EXERCISE:
What is needed here is a faithful repeat of every entry, with no character changed.

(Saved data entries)
• • • •

PBE run on Mg3ZnO4 (space group C2/m), +1.5% biaxial strain in the (001) plane, other dimensions held finished: minimum optical phonon frequency ω_min at the Γ point (imaginary modes negative) = 129.4 1/cm
PBEsol run on Cd2 Hg2 S1 Se1 Te2 (space group Pmm2), -1.5% equibiaxial strain in (010) finished: volume per atom = 30 Å³/atom
PBE run on hafnium ditelluride, isolated sheet, biaxial strain ε∥ = +1% finished: minimum optical phonon frequency ω_min at the Γ point (imaginary modes negative) = 83.33 1/cm
PBE run on In4Se3S, sheet (remark: doubtful) finished: ionization potential = 6.1 eV
PBE run on Hf2 S8 Sn1 Zr1 (space group I4̄2m) (remark: without LO-TO splitting) finished: highest-frequency Γ mode without LO–TO splitting = 382 1/cm
r2SCAN+D3(BJ) run on PbHgTe2 (space group R3m), +1.2% biaxial strain in the (0001) plane finished: effective mass of electrons = 0.24 m_e
MACE-MPA-0 (machine-learned potential) run on phosphorus pentasulfide (space group Fdd2) (remark: doubtful: it relaxed to a cell whose proportions differ from the given one's by over 8%) finished: volume per atom = 28 Å³/atom
LDA run on Br6 K2 Sn1 Sr1 (space group P4/m), at a pressure of 4 GPa finished: volume per atom = 31 Å³/atom
PET-OMAD-S (machine-learned potential) run on Ge2 Pb1 Sn1 (space group P4̄m2) finished: volume per atom = 30 Å³/atom
GFN1-xTB (tight binding) run on Ga4 In1 P5 (space group I4̄m2) (remark: without LO-TO splitting) finished: highest-frequency Γ mode without LO–TO splitting = 365 1/cm
GFN1-xTB (tight binding) run on Ag1 Cu3 I4 (space group P4̄3m) finished: volume per atom = 31 Å³/atom
PBE run on rock-salt lead telluride (space group Fm3̄m) (remark: doubtful) finished: mean high-frequency relative permittivity = 26.95, orientationally averaged refractive index in the long-wavelength limit = 5.192 [expt.: electronic permittivity = 33 (cubic), refractive index = 5.76 (at 8266 nm)]
PBE+U run on F6 In1 Li1 Ni1 (space group P3̄1c) finished: formation energy per atom = -2.7 eV per atom
optB88-vdW run on C5 Hf2 Ta3 (space group R3̄m), ε_[11̄00] = +1%, uniaxial finished: volume per atom = 12 Å³/atom
PBE run on TaNbO4 (space group Cmmm) finished: a = 7.036 angstrom, length of lattice vector b = 7.042 angstrom, c = 2.906 angstrom, density = 7.792 g/cm^3, mean NN distance = 2.029 angstrom
PBE run on Mg1 Se8 Y4 Zn1 (space group F4̄3m) finished: effective mass of electrons = 0.22 m_e
PBEsol run on O5 Ti1 W1 (space group Pm), -2% equibiaxial strain in (001) finished: mh* (harmonic average over directions) = 1.820 m_e, half-trace of the in-plane stress tensor (compression negative) = -8.543 GPa
PBE+D3(BJ) run on Nb3 Se8 W1 (space group Imm2) (remark: doubtful) finished: DOS near EF (about ±0.4 eV) = 0.591 states/eV per atom
PBE+U run on Ca1 Cr1 Nb1 O6 Pb1 (space group F4̄3m), keeping the SrPbCrNbO₆ lattice finished: magnetic moment = 0.3 Bohr magnetons per atom
PBEsol run on Na4PtPd (space group R-3m) finished: minimum optical phonon frequency ω_min at the Γ point (imaginary modes negative) = 38.58 1/cm
PBE+D3 run on thortveitite-type indium germanate (space group C2/m), at a pressure of 12 GPa finished: mh* (harmonic average over directions) = 1.721 m_e
r2SCAN run on PbCd5S2Se4 (space group Cm), +1.5% uniaxial strain along [010] finished: calculated minimum direct energy gap = 1.728 eV
GFN1-xTB (tight binding) run on As2 Ga4 P1 Sb1 (space group Cm) (remark: without LO-TO splitting) finished: highest-frequency Γ mode without LO–TO splitting = 301 1/cm
PBE run on MgZn3Se4 (space group P3m1) finished: calculated energy band gap = 1.3 eV
optB86b-vdW run on C2 Co3 Fe3 Pb2 (space group Pmmm) (remark: doubtful: it includes the strain energy of another functional's geometry) finished: formation energy per atom = 0.2 eV per atom
r2SCAN+rVV10 run on Ge1 O8 Sn3 (space group I4̄2m) finished: calculated minimum direct energy gap = 1.337 eV
PBEsol run on zinc germanium nitride (space group P3m1), (0001) biaxial strain, ε∥ = +2.25%, ε⊥ = 0 (remark: without LO-TO splitting) finished: highest-frequency Γ mode without LO–TO splitting = 738 1/cm [expt.: unstrained ZnGeN2 (Pna21): highest zone-centre phonon = 785.9 cm⁻¹ (single crystal, polarized micro-Raman)]
PBEsol run on Ge11 Pb5 (space group P3m1) finished: volume per atom = 28 Å³/atom
WC run on fcc cobalt finished: DOS near EF (about ±0.2 eV) = 1.188 states/eV per atom, average vF = 3.683 10⁵ m/s, spin polarisation near the Fermi level = -73.51 %, largest local magnetic moment (spin contribution) = 1.666 μB, C11 = 326.8 GPa, C12 = 192.6 GPa [expt.: C11 = 225 GPa (298 K), C12 = 160 GPa (298 K); Co (cubic close-packed (fcc), nanocrystalline, Fm-3m): ordered moment = 1.8 μB (film, 21.6 nm, for Co, 300 K, SQUID magnetometry)]
rev-vdW-DF2 run on Cl2 Cr1 P2 W1 (space group P6̄m2), at a pressure of 0.5 GPa finished: volume per atom = 16 Å³/atom
rev-vdW-DF2 run on Cd2Bi2Te5 (space group P-3m1), +0.75% uniaxial strain along [1-100] finished: E_strained − E_unstrained = 0.167 meV/atom, uniaxial stress σ (positive in tension) = 0.240 GPa
GLLB-SC run on Mo3 O12 W1, isolated sheet, biaxial strain ε∥ = -2% finished: mh* (harmonic average over directions) = 1.250 m_e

• • • •

PROBLEM SOLUTION:
PBE run on Mg3ZnO4 (space group C2/m), +1.5% biaxial strain in the (001) plane, other dimensions held finished: minimum optical phonon frequency ω_min at the Γ point (imaginary modes negative) = 129.4 1/cm
PBEsol run on Cd2 Hg2 S1 Se1 Te2 (space group Pmm2), -1.5% equibiaxial strain in (010) finished: volume per atom = 30 Å³/atom
PBE run on hafnium ditelluride, isolated sheet, biaxial strain ε∥ = +1% finished: minimum optical phonon frequency ω_min at the Γ point (imaginary modes negative) = 83.33 1/cm
PBE run on In4Se3S, sheet (remark: doubtful) finished: ionization potential = 6.1 eV
PBE run on Hf2 S8 Sn1 Zr1 (space group I4̄2m) (remark: without LO-TO splitting) finished: highest-frequency Γ mode without LO–TO splitting = 382 1/cm
r2SCAN+D3(BJ) run on PbHgTe2 (space group R3m), +1.2% biaxial strain in the (0001) plane finished: effective mass of electrons = 0.24 m_e
MACE-MPA-0 (machine-learned potential) run on phosphorus pentasulfide (space group Fdd2) (remark: doubtful: it relaxed to a cell whose proportions differ from the given one's by over 8%) finished: volume per atom = 28 Å³/atom
LDA run on Br6 K2 Sn1 Sr1 (space group P4/m), at a pressure of 4 GPa finished: volume per atom = 31 Å³/atom
PET-OMAD-S (machine-learned potential) run on Ge2 Pb1 Sn1 (space group P4̄m2) finished: volume per atom = 30 Å³/atom
GFN1-xTB (tight binding) run on Ga4 In1 P5 (space group I4̄m2) (remark: without LO-TO splitting) finished: highest-frequency Γ mode without LO–TO splitting = 365 1/cm
GFN1-xTB (tight binding) run on Ag1 Cu3 I4 (space group P4̄3m) finished: volume per atom = 31 Å³/atom
PBE run on rock-salt lead telluride (space group Fm3̄m) (remark: doubtful) finished: mean high-frequency relative permittivity = 26.95, orientationally averaged refractive index in the long-wavelength limit = 5.192 [expt.: electronic permittivity = 33 (cubic), refractive index = 5.76 (at 8266 nm)]
PBE+U run on F6 In1 Li1 Ni1 (space group P3̄1c) finished: formation energy per atom = -2.7 eV per atom
optB88-vdW run on C5 Hf2 Ta3 (space group R3̄m), ε_[11̄00] = +1%, uniaxial finished: volume per atom = 12 Å³/atom
PBE run on TaNbO4 (space group Cmmm) finished: a = 7.036 angstrom, length of lattice vector b = 7.042 angstrom, c = 2.906 angstrom, density = 7.792 g/cm^3, mean NN distance = 2.029 angstrom
PBE run on Mg1 Se8 Y4 Zn1 (space group F4̄3m) finished: effective mass of electrons = 0.22 m_e
PBEsol run on O5 Ti1 W1 (space group Pm), -2% equibiaxial strain in (001) finished: mh* (harmonic average over directions) = 1.820 m_e, half-trace of the in-plane stress tensor (compression negative) = -8.543 GPa
PBE+D3(BJ) run on Nb3 Se8 W1 (space group Imm2) (remark: doubtful) finished: DOS near EF (about ±0.4 eV) = 0.591 states/eV per atom
PBE+U run on Ca1 Cr1 Nb1 O6 Pb1 (space group F4̄3m), keeping the SrPbCrNbO₆ lattice finished: magnetic moment = 0.3 Bohr magnetons per atom
PBEsol run on Na4PtPd (space group R-3m) finished: minimum optical phonon frequency ω_min at the Γ point (imaginary modes negative) = 38.58 1/cm
PBE+D3 run on thortveitite-type indium germanate (space group C2/m), at a pressure of 12 GPa finished: mh* (harmonic average over directions) = 1.721 m_e
r2SCAN run on PbCd5S2Se4 (space group Cm), +1.5% uniaxial strain along [010] finished: calculated minimum direct energy gap = 1.728 eV
GFN1-xTB (tight binding) run on As2 Ga4 P1 Sb1 (space group Cm) (remark: without LO-TO splitting) finished: highest-frequency Γ mode without LO–TO splitting = 301 1/cm
PBE run on MgZn3Se4 (space group P3m1) finished: calculated energy band gap = 1.3 eV
optB86b-vdW run on C2 Co3 Fe3 Pb2 (space group Pmmm) (remark: doubtful: it includes the strain energy of another functional's geometry) finished: formation energy per atom = 0.2 eV per atom
r2SCAN+rVV10 run on Ge1 O8 Sn3 (space group I4̄2m) finished: calculated minimum direct energy gap = 1.337 eV
PBEsol run on zinc germanium nitride (space group P3m1), (0001) biaxial strain, ε∥ = +2.25%, ε⊥ = 0 (remark: without LO-TO splitting) finished: highest-frequency Γ mode without LO–TO splitting = 738 1/cm [expt.: unstrained ZnGeN2 (Pna21): highest zone-centre phonon = 785.9 cm⁻¹ (single crystal, polarized micro-Raman)]
PBEsol run on Ge11 Pb5 (space group P3m1) finished: volume per atom = 28 Å³/atom
WC run on fcc cobalt finished: DOS near EF (about ±0.2 eV) = 1.188 states/eV per atom, average vF = 3.683 10⁵ m/s, spin polarisation near the Fermi level = -73.51 %, largest local magnetic moment (spin contribution) = 1.666 μB, C11 = 326.8 GPa, C12 = 192.6 GPa [expt.: C11 = 225 GPa (298 K), C12 = 160 GPa (298 K); Co (cubic close-packed (fcc), nanocrystalline, Fm-3m): ordered moment = 1.8 μB (film, 21.6 nm, for Co, 300 K, SQUID magnetometry)]
rev-vdW-DF2 run on Cl2 Cr1 P2 W1 (space group P6̄m2), at a pressure of 0.5 GPa finished: volume per atom = 16 Å³/atom
rev-vdW-DF2 run on Cd2Bi2Te5 (space group P-3m1), +0.75% uniaxial strain along [1-100] finished: E_strained − E_unstrained = 0.167 meV/atom, uniaxial stress σ (positive in tension) = 0.240 GPa
GLLB-SC run on Mo3 O12 W1, isolated sheet, biaxial strain ε∥ = -2% finished: mh* (harmonic average over directions) = 1.250 m_e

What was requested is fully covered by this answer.